**SOURCE TEXT:**
---+---

WHAT IS A PERFORMANCE BOND?

A Performance bond is a type of surety bond used in contractual projects to make sure that the contractor adheres to all the terms and conditions of the contract and delivers the work on time. It also makes sure that the contractor meets the specified deadline  and does not go beyond the budget.

 

Like other surety bonds, performance bonds are an agreement between three parties. An example would be a commercial business that needs some remodeling work done and hires a construction contractor.

In this case, the bond would be between the contractor (principal), the business owner (obligee), and the person who issues the bond (surety company) The business is protected by the bond and the contractor has to sign a performance bond before getting the approval to proceed with the project.

 

If the contractor does not meet the agreed upon deadline, requests additional money, or does not follow the contract language exactly, a claim can be put on the bond by the obligee, and the compensation to the obligee can be granted by the surety company. However, the principal would be required to reimburse the surety later.

Once the contractor satisfactorily completes the job and adheres to the rules of the bond, the bond then becomes null and void.

WHAT IS A PAYMENT BOND?

 

Payment bonds are a type of surety bond that is required by contractors to guarantee that all parties involved in the project including the subcontractors, material suppliers and workers will be paid, regardless of the project’s completion. The cost of these is based largely upon the contract value of the job, and they are normally presented along with performance bonds. Therefore, all contractors who want to find work in their state will need to be eligible for these bonds.

 

Since it is difficult to predict the outcome of a project and its completion, project owners usually require Payment Bonds. Generally, all the parties involved with a project are paid when the project is completed as per the given specifications of the contract.

 

Payment bonds are generally issued with a performance bond. Having a payment bond in place protects the obligee from being held responsible if the principal does not pay their subcontractors or material suppliers. If there is any default on a payment, the payment bond guarantees that all parties will be paid for their services regardless of if the project is completed or not, and provides a lien free project.

HOW MUCH IS A PERFORMANCE & PAYMENT BOND?

The cost of a performance and payment bond will vary from less than 1% to over 3% of the full contract amount. The cost is very much dependent on the level of assurance the principal can provide. Factors that are considered include the bond amount,contractor's credit, and quality of financial statements, as well as how often the contractor will need a bond. State requirements vary, while federal projects generally require a performance bond when the amount of the obligation(contract amount) is over $150,000.

---+---

**AIM OF THE TASK:**
Using the text on surety bonds above, explain in one sentence why project owners usually require payment bonds.

**DATA BLOCK:**

---+---

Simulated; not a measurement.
{"formula": "Cs3Sr2CaBr9", "space_group": "P-3m1", "property": "Bader charges", "method": {"name": "r²SCAN+rVV10, with Bader's analysis of the density", "program": "our DFT code", "known_error": "In our tests on over 100 crystals, our DFT code's and VASP's mean charges of an element differed by 0.01 e in the median, and by about 0.3 e at most, in perchlorates, where our DFT code's match a calculation with all the electrons."}, "notes": ["A Bader charge is not an oxidation state: in a salt it's usually smaller, and in an alloy it also counts how the atoms share the space.", "Our own script averages the atoms' charges, and gives any maximum of the density on a bond between two like atoms of a non-metal or metalloid to those atoms.", "The remaining notes are on the crystal's structure and ground state.", "The gap of a halide in r²SCAN+rVV10 is typically 25 to 35% too narrow, by our tests."], "values": {"mean_charges_e": {"Cs": 0.89, "Sr": 1.57, "Ca": 1.55, "Br": -0.82}, "mean_basin_volumes_Å3": {"Cs": 44.3, "Sr": 18.3, "Ca": 13.2, "Br": 44.8}}, "structure": {"cell": {"a": 8.233, "c": 10.091}, "sites": [["Cs", "1a", 0, 0, 0], ["Cs", "2d", "1/3", "2/3", 0.3335], ["Sr", "2d", "1/3", "2/3", 0.8267], ["Ca", "1b", 0, 0, 0.5], ["Br", "3e", 0.5, 0, 0], ["Br", "6i", 0.1624, 0.8376, 0.6612]], "relaxed_in": "r²SCAN+rVV10", "starting_structure": "a calculated one from the Alexandria database"}, "ground_state": {"method": "r²SCAN+rVV10", "program": "our DFT code", "energy_above_hull_meV_per_atom": 29, "magnetic_order": "none"}, "run_times": {"this_property": ["Our DFT code, r²SCAN+rVV10 single point with Bader charges (15 atoms, 100 k-points): 21 s on 16 vCPUs (Intel Xeon)."]}}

---+---

**ANSWER TO THIS EXERCISE:**
Project owners usually require payment bonds because it is hard to predict how a project will turn out and whether it will be completed.